My understanding is that throw/catch (while used less often) is cheaper to set up than begin/raise/rescue/ensure/end.
3. raise/rescue does behave like Java's throw/catch in that it's explicitly for exception handling. As far as throwing arbitrary objects, let me share a beauty from C++:
C++ doesn't restrict what objects can be thrown. It's a horrendous disaster for the language. Exceptions—including stack unwinding, etc.—are hideously expensive (and they're worse in Java with checked/unchecked exceptions) and should be used only for the worst possible things.You want raise/rescue to work like throw/catch. If you want that, use throw/catch and save raise/rescue for real exception handling. Or even ignore both of them.
I think that what you've described are neither mistakes, inconsistencies, missed opportunities, or things that should change.
4. I didn't use an argument from ad hominem. I carefully deconstructed the argument on technical merits and noted that these sorts of arguments come from ignorance—of which I have in spades on many topics. I also noted that it is harder to swallow the arrogance that deems arguments from ignorance as "mistakes". Both of these statements are factual.
True story: like many people who discovered Ruby after having used a number of different languages, I had substantive amounts of ignorance about why the language was what it was. In 2002—having just picked up the language, I suggested that nil should act like NULL in SQL (e.g., only tested through special case handling). This was ignorance. It was also arrogance to suggest this for a language that at the time I had been using for less than a month.
http://blade.nagaokaut.ac.jp/cgi-bin/scat.rb/ruby/ruby-talk/...

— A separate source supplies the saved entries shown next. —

Relaxed surfaces of Fe3Ni5Si (P4/mmm)

Miller indices refer to the conventional cell with roughly a = 3.6 Å, c = 16.3 Å. A slab's termination, or an adsorbate's site, needn't be the most stable one. Unless it was free, the lattice is the bulk crystal's, which may come from another functional.

A (001) slab (12 Fe, 20 Ni and 4 Si atoms, net moment 43.9 μB), relaxed in r2SCAN with the first 18 atoms held:
36
Lattice="5.0614 0 0 0 5.0614 0 0 0 30.3106" pbc="T T F"
Ni 1.265 1.265 11.99
Ni 3.796 1.265 11.99
Ni 1.265 3.796 11.99
Ni 3.796 3.796 11.99
Fe 0 0 13.73
Fe 2.531 2.531 13.73
Fe 2.531 0 13.753
Fe 0 2.531 13.753
Ni 1.265 1.265 15.526
Ni 3.796 1.265 15.526
Ni 1.265 3.796 15.526
Ni 3.796 3.796 15.526
Si 0 0 16.91
Si 2.531 2.531 16.91
Ni 1.265 1.265 18.302
Ni 3.796 1.265 18.302
Ni 1.265 3.796 18.302
Ni 3.796 3.796 18.302
Si 0 0 7.262
Ni 1.308 1.308 8.497
Ni 3.754 1.308 8.497
Ni 1.308 3.754 8.497
Ni 3.754 3.754 8.497
Fe 0 0 10.198
Fe 2.531 0 10.226
Fe 0 2.531 10.226
Fe 2.531 2.531 10.299
Fe 0 0 20.027
Fe 2.531 0 20.079
Fe 0 2.531 20.079
Fe 2.531 2.531 20.131
Ni 1.223 1.223 21.812
Ni 3.838 1.223 21.812
Ni 1.223 3.838 21.812
Ni 3.838 3.838 21.812
Si 2.531 2.531 23.059

A (001) slab (6 Fe, 10 Ni and 2 Si atoms, net moment 22 μB), relaxed in r2SCAN with the first 7 atoms held:
18
Lattice="3.5789 0 0 0 3.5789 0 0 0 28.9262" pbc="T T F"
Fe 0 0 12.346
Fe 1.789 1.789 12.369
Ni 1.789 0 14.141
Ni 0 1.789 14.141
Si 0 0 15.526
Ni 1.789 0 16.918
Ni 0 1.789 16.918
Ni 1.789 0 7.173
Ni 0 1.789 7.173
Fe 0 0 8.842
Fe 1.789 1.789 8.844
Ni 1.789 0 10.608
Ni 0 1.789 10.608
Fe 0 0 18.668
Fe 1.789 1.789 18.704
Ni 1.789 0 20.469
Ni 0 1.789 20.469
Si 0 0 21.799

A (100) slab (18 Fe, 30 Ni and 6 Si atoms, net moment 66.9 μB), relaxed in r2SCAN with the first 18 atoms held:
54
Lattice="3.5789 0 0 0 16.1706 0 0 0 23.0874" pbc="T T F"
Fe 0 0 10.649
Ni 1.789 1.773 10.649
Si 0 3.165 10.649
Ni 1.789 4.55 10.649
Fe 0 6.345 10.649
Ni 1.789 8.085 10.649
Fe 0 9.825 10.649
Ni 1.789 11.621 10.649
Si 0 13.005 10.649
Ni 1.789 14.398 10.649
Fe 1.789 0 12.438
Ni 0 1.773 12.438
Ni 0 4.55 12.438
Fe 1.789 6.322 12.438
Ni 0 8.085 12.438
Fe 1.789 9.848 12.438
Ni 0 11.621 12.438
Ni 0 14.398 12.438
Si 0 3.162 6.929
Si 0 13.009 6.929
Fe 0 0 7.111
Fe 0 6.396 7.069
Fe 0 9.775 7.069
Ni 1.789 1.837 7.174
Ni 1.789 4.489 7.163
Ni 1.789 8.085 7.194
Ni 1.789 11.682 7.163
Ni 1.789 14.333 7.174
Ni 0 4.531 8.844
Ni 0 11.64 8.844
Fe 1.789 0 8.861
Ni 0 1.795 8.853
Fe 1.789 6.3 8.873
Ni 0 8.085 8.883
Fe 1.789 9.87 8.873
Ni 0 14.375 8.853
Fe 0 0 14.191
Ni 1.789 1.801 14.235
Fe 0 6.346 14.197
Ni 1.789 8.085 14.194
Fe 0 9.825 14.197
Ni 1.789 14.37 14.235
Si 0 3.184 14.275
Ni 1.789 4.561 14.261
Ni 1.789 11.609 14.261
Si 0 12.986 14.275
Fe 1.789 0 15.88
Ni 0 8.085 15.917
Ni 0 1.696 15.972
Ni 0 4.682 15.987
Fe 1.789 6.383 15.962
Fe 1.789 9.788 15.962
Ni 0 11.489 15.987
Ni 0 14.474 15.972

A (102) slab (24 Fe, 40 Ni and 8 Si atoms, net moment 88.8 μB), relaxed in r2SCAN with the first 26 atoms held:
72
Lattice="3.5789 0 0 0 17.684 0 0 0 27.0254" pbc="T T F"
Fe 1.789 5.057 11.265
Ni 0 13.89 11.261
Si 0 1.446 11.624
Ni 1.789 10.626 11.774
Ni 0 6.669 11.979
Fe 1.789 15.511 11.979
Ni 1.789 2.712 12.184
Si 0 11.892 12.334
Fe 1.789 8.281 12.693
Ni 0 17.132 12.697
Fe 0 4.354 12.911
Ni 1.789 13.165 12.898
Ni 0 9.902 13.41
Ni 1.789 5.945 13.615
Fe 0 14.787 13.615
Ni 0 1.987 13.821
Fe 0 7.536 14.32
Ni 1.789 16.408 14.333
Fe 1.789 3.608 14.538
Ni 0 12.441 14.534
Si 0 17.681 14.896
Ni 1.789 9.178 15.046
Ni 0 5.22 15.252
Fe 1.789 14.062 15.252
Ni 1.789 1.263 15.457
Si 0 10.444 15.607
Fe 0 0.226 7.218
Ni 1.789 8.979 7.244
Ni 0 5.189 7.45
Fe 0 10.489 7.879
Ni 1.789 1.67 7.962
Fe 1.789 6.658 7.971
Ni 0 15.553 8.071
Si 0 2.988 8.152
Ni 1.789 12.068 8.621
Ni 0 8.137 8.69
Fe 1.789 17.001 8.741
Ni 1.789 4.168 8.835
Si 0 13.378 8.906
Ni 0 0.954 9.454
Fe 1.789 9.756 9.482
Ni 1.789 14.588 9.551
Fe 0 5.815 9.694
Ni 0 11.403 10.162
Ni 1.789 7.393 10.336
Fe 0 16.247 10.373
Ni 0 3.415 10.488
Ni 1.789 0.189 11.075
Fe 0 8.995 11.057
Fe 1.789 6.867 15.949
Ni 0 15.711 16.031
Fe 0 2.88 16.167
Ni 1.789 11.704 16.182
Ni 0 8.455 16.719
Fe 0 13.314 16.839
Ni 1.789 4.505 16.884
Ni 0 0.495 17.081
Fe 0 6.041 17.524
Ni 1.789 14.975 17.68
Fe 1.789 2.168 17.809
Ni 0 10.926 17.83
Ni 1.789 7.645 18.367
Si 0 16.16 18.369
Ni 0 3.719 18.474
Fe 1.789 12.45 18.55
Ni 1.789 17.495 18.594
Si 0 8.855 19.016
Ni 0 13.945 19.059
Ni 1.789 10.135 19.249
Fe 0 1.356 19.284
Fe 1.789 5.098 19.262
Ni 0 6.621 19.736

A (103) slab (24 Fe, 40 Ni and 8 Si atoms, net moment 88.6 μB), relaxed in r2SCAN with the first 30 atoms held:
72
Lattice="3.5789 0 0 0 19.4105 0 0 0 25.6013" pbc="T T F"
Fe 0 5.286 10.58
Ni 0 14.964 10.562
Fe 1.789 9.194 11.027
Ni 1.789 18.908 11.032
Ni 0 2.8 11.077
Si 0 12.814 11.282
Ni 1.789 6.736 11.542
Fe 1.789 16.441 11.542
Si 0 0.657 11.802
Ni 0 10.671 12.007
Fe 1.789 4.277 12.058
Ni 1.789 13.974 12.052
Fe 0 8.185 12.505
Ni 0 17.918 12.523
Ni 1.789 1.811 12.568
Ni 0 5.746 13.033
Fe 0 15.451 13.033
Ni 1.789 9.681 13.498
Ni 0 12.984 13.543
Fe 0 3.306 13.561
Fe 1.789 7.215 14.008
Ni 1.789 16.928 14.014
Ni 0 0.821 14.059
Si 0 10.835 14.264
Ni 1.789 4.756 14.524
Fe 1.789 14.461 14.524
Si 0 18.088 14.784
Fe 1.789 2.298 15.04
Ni 0 8.691 14.989
Ni 1.789 11.994 15.034
Fe 0 0.146 7.232
Ni 0 9.805 7.279
Fe 0 7.366 7.688
Ni 1.789 13.623 7.711
Ni 0 17.101 7.697
Fe 1.789 11.229 8.11
Ni 1.789 1.451 8.187
Ni 0 4.943 8.193
Si 0 14.829 8.212
Ni 1.789 8.719 8.544
Fe 1.789 18.433 8.591
Si 0 2.685 8.688
Ni 0 12.642 9.012
Ni 1.789 15.95 9.02
Fe 1.789 6.263 9.088
Ni 1.789 3.763 9.518
Ni 0 0.515 9.578
Fe 0 10.171 9.601
Ni 0 7.722 10.054
Fe 0 17.43 10.084
Ni 1.789 11.669 10.535
Fe 0 6.214 15.451
Ni 0 15.949 15.538
Ni 1.789 19.244 15.54
Ni 0 3.771 15.988
Fe 0 13.464 15.951
Ni 1.789 7.688 16.527
Ni 0 10.981 16.533
Fe 0 1.343 16.552
Fe 1.789 5.209 16.986
Ni 1.789 14.935 17.03
Ni 0 18.278 17.056
Si 0 8.795 17.333
Ni 1.789 2.761 17.449
Fe 1.789 12.369 17.498
Ni 1.789 9.988 17.845
Fe 1.789 0.304 17.914
Ni 0 6.522 17.852
Si 0 16.045 17.874
Fe 0 4.022 18.345
Ni 0 13.763 18.264
Ni 1.789 17.268 18.303

A (113) slab (30 Fe, 50 Ni and 10 Si atoms, net moment 111.5 μB), relaxed in r2SCAN:
90
Lattice="5.0614 0 0 2.5307 17.8642 0 0 0 25.1944" pbc="T T F"
Si 5.061 2.837 7.143
Ni 3.869 12.127 7.362
Ni 6.253 12.127 7.362
Ni 1.236 1.044 7.617
Ni 3.825 1.044 7.617
Fe 5.061 10.044 7.726
Fe 2.531 10.077 7.67
Fe 5.061 16.818 7.946
Fe 2.531 16.781 7.995
Ni 1.272 7.966 8.135
Ni 3.79 7.966 8.135
Fe 5.061 5.864 8.411
Ni 3.845 14.71 8.363
Ni 6.278 14.71 8.363
Fe 2.531 5.858 8.453
Ni 1.272 3.71 8.721
Ni 3.79 3.71 8.721
Si 2.531 12.944 8.942
Si 2.531 1.853 9.235
Ni 3.786 11.086 9.581
Ni 6.337 11.086 9.581
Ni 3.808 17.843 9.845
Ni 6.315 17.843 9.845
Fe 2.531 8.932 10.007
Fe 5.061 8.914 10.007
Ni 1.263 6.787 10.348
Ni 3.799 6.787 10.348
Fe 2.531 15.658 10.271
Fe 5.061 15.674 10.284
Fe 5.061 4.643 10.686
Fe 2.531 4.665 10.718
Ni 3.798 13.538 10.713
Ni 6.325 13.538 10.713
Ni 1.269 2.493 11.002
Ni 3.793 2.493 11.002
Si 5.061 11.769 11.327
Si 5.061 0.701 11.569
Ni 3.794 9.992 11.892
Ni 6.329 9.992 11.892
Ni 3.792 16.772 12.145
Ni 6.331 16.772 12.145
Fe 2.531 7.831 12.259
Fe 5.061 7.853 12.269
Ni 1.265 5.706 12.597
Ni 3.796 5.706 12.597
Fe 2.531 14.638 12.597
Fe 5.061 14.638 12.597
Fe 2.531 3.558 12.925
Fe 5.061 3.58 12.936
Ni 3.792 12.504 13.05
Ni 6.331 12.504 13.05
Ni 1.264 1.419 13.302
Ni 3.798 1.419 13.302
Si 2.531 10.71 13.625
Si 5.061 17.506 13.868
Ni 3.799 8.918 14.193
Ni 6.323 8.918 14.193
Fe 5.061 6.746 14.476
Fe 2.531 6.768 14.508
Ni 3.798 15.737 14.481
Ni 6.325 15.737 14.481
Ni 1.268 4.624 14.846
Ni 3.793 4.624 14.846
Fe 2.531 13.617 14.924
Fe 5.061 13.601 14.911
Fe 2.531 2.497 15.188
Fe 5.061 2.479 15.188
Ni 3.808 11.433 15.349
Ni 6.315 11.433 15.349
Ni 1.255 0.325 15.614
Ni 3.807 0.325 15.614
Si 5.061 9.558 15.959
Si 2.531 16.331 16.252
Ni 1.259 7.701 16.473
Ni 3.803 7.701 16.473
Fe 5.061 5.553 16.742
Fe 2.531 5.547 16.783
Ni 3.845 14.565 16.832
Ni 6.278 14.565 16.832
Ni 1.259 3.445 17.059
Ni 3.802 3.445 17.059
Fe 2.531 12.494 17.199
Fe 5.061 12.457 17.249
Fe 5.061 1.334 17.524
Fe 2.531 1.367 17.469
Ni 3.767 10.367 17.578
Ni 6.356 10.367 17.578
Ni 3.869 17.149 17.832
Ni 6.253 17.149 17.832
Si 2.531 8.574 18.051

I thought I argued the point very well and looking at the follow-ups, it wasn't as bad as I remembered, but the proposal wasn't very…Rubyish. (Going back through to find a few other examples, I found this gem <http://blade.nagaokaut.ac.jp/cgi-bin/scat.rb/ruby/ruby-talk/...; and I can think of several cases, including the original PDF::Writer, where I had to do just that.)
It is harder to correct a problem of arrogance than a problem of ignorance. The person who wrote the original list was both ignorant (new to Ruby, to be expected, and explicitly Not A Problem) and arrogant (labelling them as mistakes with Ruby as opposed to decisions/behaviours that weren't understood). There's a lot that I don't understand about Python, but I am (at this point, past 40) no longer so arrogant that I declare the explicit self or the way that len(x) is implemented to be mistakes in the design of the language (even though I think they are warts that make Python much less pleasant for me to use).